Thomas stated, “This increasing rate of debt in Nigeria is undoubtedly not the best because it is hindering the growth rate. The high amount of the revenue is used for debt servicing; at least not less than 90 per cent of our revenue is used for debt servicing. Before we can justify the debt rate, we must see a positive impact on our capital stock, but there has not been any proof to show that our capital stock is increasing; so, the increased debt is used for consumption and debt servicing.

“It doesn’t make any sense when revenue is used to service debt. It is better to run the economy based on internally generated revenue.”

He noted that the government needed to plan towards offsetting the previous debts to sustain positive economic growth.

Thomas added, “The government needs to plan towards offsetting the debts from the past years, especially those of the previous administration.

“The idea of debt for now is not rational.
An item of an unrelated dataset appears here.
When the reaction cyclo[CH2CHCHCHCHCH]* → C6H6* + H* on Si-terminated C54-TiSi2(111) is calculated with harmonic transition-state theory on r2SCAN+rVV10//rev-vdW-DF2 (remark: the same calculation in rev-vdW-DF2 missed its lab check on barriers), the log10 k_fwd (s⁻¹) at 200 °C is 8.9, the log10 k_fwd (s⁻¹) at 300 °C is 9.7, the log10 k_fwd (s⁻¹) at 400 °C is 10.3 and the common logarithm of the rate constant of the back reaction in s⁻¹ per site, at 300 °C and unit coverages is 2.9. We ran optB88-vdW//r2SCAN+rVV10 on the reaction OH* + FC6H4NH2 → C6H5FN* + H2O on amorphous HfO2 with 6.7 OH per 100 Å² of surface (cell footprint 1.19 nm²) (remark: r2SCAN+rVV10 missed its lab check on barriers; a lower path may exist; one patch of a glass that a learned potential made) and found that its activation barrier from the adsorbed state is 1.05 eV and its apparent barrier (transition state vs. separated reactants) is -0.38 eV. When an extra Cu atom in hydrogenated amorphous silicon nitride (SiN:H) with 20% H (Fermi level at mid-gap) is calculated with PBEsol on r2SCAN geometries (remark: not checked against measurements; the glass is a bond-switching model; the guest binds to a flaw of the glass in some cells), the energetically favored charge state is 1 e. We ran rev-vdW-DF2 on gaseous Ta(dmamp)2(NtBu)Cl (from the crystal with space group P21/c, 4 formula units per primitive cell) and found that its dipole moment is 3.99 D, its Ta-Cl bond length (avg.) is 2.419 angstrom, its Ta-N bond length (avg.) is 2.290 angstrom and its Ta-O bond length (avg.) is 1.958 angstrom. We ran HSE on a substitutional Cu impurity at the Ti site (CuTi) in rutile titanium(IV) oxide (charge 0, spin 3/2, about C1 symmetry, nucleus: Cu with 6 O at 1.96 to 1.99 Å, part of the defect and with the most spin) (remark: transition-metal guests' couplings missed their lab check; a lower, rearranged state exists; much of the isotropic part may be the PAW potential's error; the orbital term is left out, and may be large) and found that its ⁶³Cu A-tensor eigenvalue with the smallest absolute value is -187 MHz, its principal copper-63 hyperfine component of intermediate magnitude is -194 MHz, its largest-magnitude principal value of the ⁶³Cu hyperfine tensor is -221 MHz and its core-polarization contribution to the isotropic hyperfine coupling constant of ⁶³Cu is -112 MHz. We ran RPBE ΔSCF on r2SCAN+rVV10 geometries on a C atom (in C6H6N; bonded to H and 2 C, and to W of the surface; C-C 1.46 to 1.47 Å, C-surface W 2.18 Å; one of 3 alike) of the adsorbed product of the step aniline → NHPh* + H* (aniline dissociates at a bond to H) on W(110) (clean surface) (surface coverage 0.88 nm⁻²) (remark: not checked against measurements; the product may have lower forms) and found that its C 1s XPS chemical shift, vacuum-referenced by adding the adsorbate-free surface's work function, with respect to C bound to H and 2 C in gas-phase aniline (1.39 and 1.40 Å from its heavy neighbours) is -1.13 eV. When a Ga atom (bonded to 5 O; 2.44 Å from the defect) at interstitial H (charge +1; as a hydroxyl; nearest metals Zn at 2.4 Å, Zn at 2.4 Å, Zn at 2.4 Å, Ga at 2.4 Å and In at 2.7 Å) in low-density a-InGaZnO4 model with ρ = 5.53 g·cm⁻³ is calculated with HSE06 on r2SCAN geometries (remark: such values missed their lab check; a learned potential made the glass), the C_Q (e²qQ/h) of ⁷¹Ga is 19.3 MHz. We ran GGA-PBEsol on a substitutional H impurity at the O site (HO) in α-aluminum(III) oxide (R-3c) (charge state -1, H relaxed off-center, resembling an interstitial–vacancy pair) and found that its on-site IFC of H (softest axis) is 3.9 eV/Å², its intermediate principal on-site spring constant k_mid of hydrogen is 5.7 eV/Å² and its largest eigenvalue of the on-site force-constant matrix of H is 14.9 eV/Å². When one H2O molecule in Si22C22O33H66 supercell representing low-k OSG (SiCOH) with one terminal methyl per Si (at the bottleneck of one simulation cell, centered 1.41 Å from the nearest atom of the unperturbed glass, shortest guest–host contact H···O 2.10 Å) is calculated with r2SCAN on r2SCAN+rVV10 geometries (remark: not checked against measurements; the glass is a bond-switching model), the bottleneck energy of the easiest permeation path through the glass, relative to the permeant in vacuum is 0.21 eV and the energy barrier for diffusion along the easiest path through the glass (highest point minus lowest-energy site) is 0.52 eV. When a Ga dangling bond (backed by three N) near the interface of Si3N4 on the polar faces of Al0.25Ga0.75N (0.6 Å into the Al0.25Ga0.75N from interface 1, the metal face, (0001), of Al0.25Ga0.75N against Si3N4, total charge 0, reaction: Ga• + H2 → Ga-H + H) is calculated with HISS (remark: one path at one site in one model; the released atom ends up bonded, not free; an end point may not be fully relaxed; the path dips below its start; not checked against measurements), the energy difference between final and initial states, E_f − E_i is 0.27 eV. We ran DFT-LDA on ZrO2 in the tetragonal P42/nmc structure with Gd replacing 6.25% of the cations, charge-balanced by vacancies on 1.56% of the O sites (Zr30Gd2O63 SQS supercell, one configuration, matched to the polar phase's (001) plane at +2% biaxial strain, own lowest-energy orientation) (remark: the same calculation in r2SCAN+rVV10 missed its lab check; the tetragonal cell is distorted, and is tetragonal only on average; functionals disagree widely) and found that its mean static k value at fixed strain is 52.0, its static relative permittivity perpendicular to the film plane, strain held fixed, 4-fold axis lying in the plane is 38.4, its ε_min^S (static, smallest principal value) is 19.6, its intermediate principal clamped static permittivity ε^S is 31.7 and its highest principal static relative permittivity at constant strain is 104.6. When the gas-phase reaction SbMe2(hmds) → SbMe2 + hmds (hmds: bis(trimethylsilyl)amido) is calculated with PBE0-D3(BJ), the length of the Sb-N bond to the dissociating ligand before dissociation is 2.059 angstrom, the total Mayer-Wiberg bond order to the leaving ligand is 0.82, the relaxed force constant of the dissociating bond is 247 N/m, the q_Bader(leaving ligand) in the reactant is -0.56 e and the electronic dissociation energy with fragments kept at their geometries in the reactant is 306 kJ/mol. When a substitutional Ba impurity at the In site (BaIn) in cubic indium monoarsenide (F-43m) is calculated with r2SCAN+rVV10 with HSE06 band edges (remark: this method missed its lab check), the highest stable charge q is 1 e and the q_min (lowest stable charge state) is 0.00 e. When Al-doped rutile TiO2 with 2 Al replacing Ti and 1 O vacancy per 8 formula units (lowest-energy configuration found, (110) film strained 50% of the way to the MoO2 lattice, space group Cm, ideal rutile axes with a ≤ b) is calculated with GGA-PBEsol (remark: the same calculation in PBEsol on the r2SCAN+rVV10 structure missed its lab check), the electronic dielectric constant along a is 5.47, the bb component of the electronic dielectric tensor is 5.47 and the ε^∞_cc is 6.54. We ran r2SCAN+rVV10 on the reaction HfCp(NMe2)3 → Hf(C5H5)(NMe2)2* + NMe2* (with further changes of bonds; HfCp(NMe2)3 = (cyclopentadienyl)tris(dimethylamido)hafnium) on Cu2O(100) model of the Cu native oxide, with 5.6 bridging OH sites per nm² (cell footprint 1.43 nm²) (remark: not checked against measurements; other bonds change too) and found that its energy change of reaction from isolated reactants to adsorbed products is -2.04 eV. We ran r²SCAN on interstitial N in HfZrO4 (Pc) (polar orthorhombic phase, Hf and Zr in alternate (001) planes, charge 0, at a 3-fold site of O, C1 symmetry, local vibrational mode: the only one, mainly a stretch of O-N) and found that its fraction of the mode's kinetic energy localized on the defect's N atom is 0.57 and its fractional contribution to the kinetic energy of the mode from one oxygen atom located 1.35 Å from the defect nitrogen is 0.42. We ran CCSD(T)//PBE0-D3(BJ) on the gas-phase reaction IrHF4 → IrF3 + HF (remark: not checked against measurements; spin-orbit coupling is treated only roughly; a ground state's spin is unsure) and found that its ΔH‡_298K for a single step is 62.0 kJ/mol. When the reaction Si-C + NH3 → Si-NH2 + H-C of one molecule with one Si-C bond in hydrogenated a-SiCN containing 39 atom % H (Si36N22C28H54 supercell) (mean of representative bonds, n = 3) is calculated with rev-vdW-DF2 on r2SCAN+rVV10 geometries (remark: the same calculation in r2SCAN+rVV10 missed its lab check on reaction energies; the glass is a bond-switching model), the overall reaction energy from the free gas molecule and guest-free glass to the product (negative if downhill) is 1.53 eV. When SiCl4 adsorbed on GaN(0001), with H on three in four of the top Ga atoms (coverage 0.95 per nm², reacted: split into SiH2Cl2 (with H2 from the surface, on Ga) and 2 × Cl (on Ga), 2 Si-Cl bonds opened) is calculated with rev-vdW-DF2//r2SCAN+rVV10 (remark: not checked against measurements; the slab has an unscreened polarization field; other products may be lower), the ΔE_ads, reactive, from the gas phase (exothermic < 0) is -1.32 eV. We ran LAK on r2SCAN geometries on an In atom (bonded to 5 O; 3.22 Å from the defect) at interstitial H (charge -1; as H on metal; nearest metals Zn at 1.6 Å, Zn at 2.0 Å, Ga at 2.5 Å, In at 3.2 Å and In at 3.2 Å) in amorphous In-Ga-Zn oxide (In:Ga:Zn = 4:2:3) (remark: such values missed their lab check, which had only other elements; a learned potential made the glass; usually not the lowest form at this charge) and found that its ¹¹⁵In C_Q is -133 MHz. We ran r2SCAN-D4//ωB97X-D3(BJ) on the gas-phase dissociative ionization e⁻ + Si(SiCl3)Cl → SiCl + SiCl3⁺ + 2 e⁻ (remark: not checked against measurements) and found that its thermochemical threshold E_th(0 K) is 10.32 eV. When the reaction P-O + NH3 → P-NH2 + H-O of one molecule with one P-O bond in P-doped amorphous SiO2 (PSG) with eight Si atoms for every P atom (simulation cell Si32P4O74) (P–O scission at a site chosen as representative, 1.56 Å bond, target P bound to 4 O, leaving-group O shared by 1 P and 1 Si with a bridging angle of 143°) is calculated with r2SCAN on r2SCAN+rVV10 geometries (remark: not checked against measurements; the glass is a bond-switching model; other bonds change too), the relative energy ΔE of the reactant complex (free gas + empty glass = 0) is -0.36 eV. We ran ωB97M-V/SMD//B3LYP-D4 with no outer waters on the [Ru(NH3)6]²⁺ complex in water (octahedral structure, 2S + 1 = 1) and found that its lowest Wiberg bond order from Ru to ammonia is 0.35 and its highest Wiberg bond order from Ru to ammonia is 0.36. We ran r2SCAN ΔSCF on HSE06 geometries on a Si atom (bonded to 4 O at 1.59 to 1.83 Å; 3.2 Å from the defect's centre; 3.9 Å into the amorphous SiO2 from the interface at the Ga face (0001) of GaN) at an O vacancy (charge +2; 3.6 Å into the amorphous SiO2 from the interface at the Ga face (0001) of GaN) in a stack of SiO2/GaN (polar faces) (remark: atoms' shifts narrowly missed their lab check; one small model of the interface; atoms move off their sites; the frozen core made Si's shifts 12% too large in test molecules) and found that its Si 2p binding energy shift relative to the average inside the defect-free amorphous SiO2 is 2.06 eV.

No one can justify this. The government is still borrowing because it feels what is for everybody is for no one.

“The government needs to be selfless enough to tackle the debt situation of the country.”

An economist at Lotus Beta Analytics, Shedrach Israel, said Nigeria’s high debt profile gave the impression that the country could not sustain itself. He also called on the government to tackle the recurring debts.

He said, “It is shocking to know that we are still borrowing as a nation because petrol subsidy removal is meant to provide more revenue to the government. The government is already doing a lot to restructure the tax system, so there are enough sources of income. The implication of borrowing more cannot be over-emphasized. It’s reducing the country’s revenue for capital infrastructure. Borrowing gives a false sense of liquidity. It is like eating the future today and bearing the consequences later.

“Borrowing gives the impression that the economy is not viable and cannot survive outside of borrowing.

“For every money that’s borrowed, there are budgetary allocations because the loans cannot be paid within a short time. The amount spent on debt servicing is almost more than the budgets of some ministries, departments, and agencies of the Federal Government.

“The government has to put an end to borrowing, especially borrowing without public knowledge.”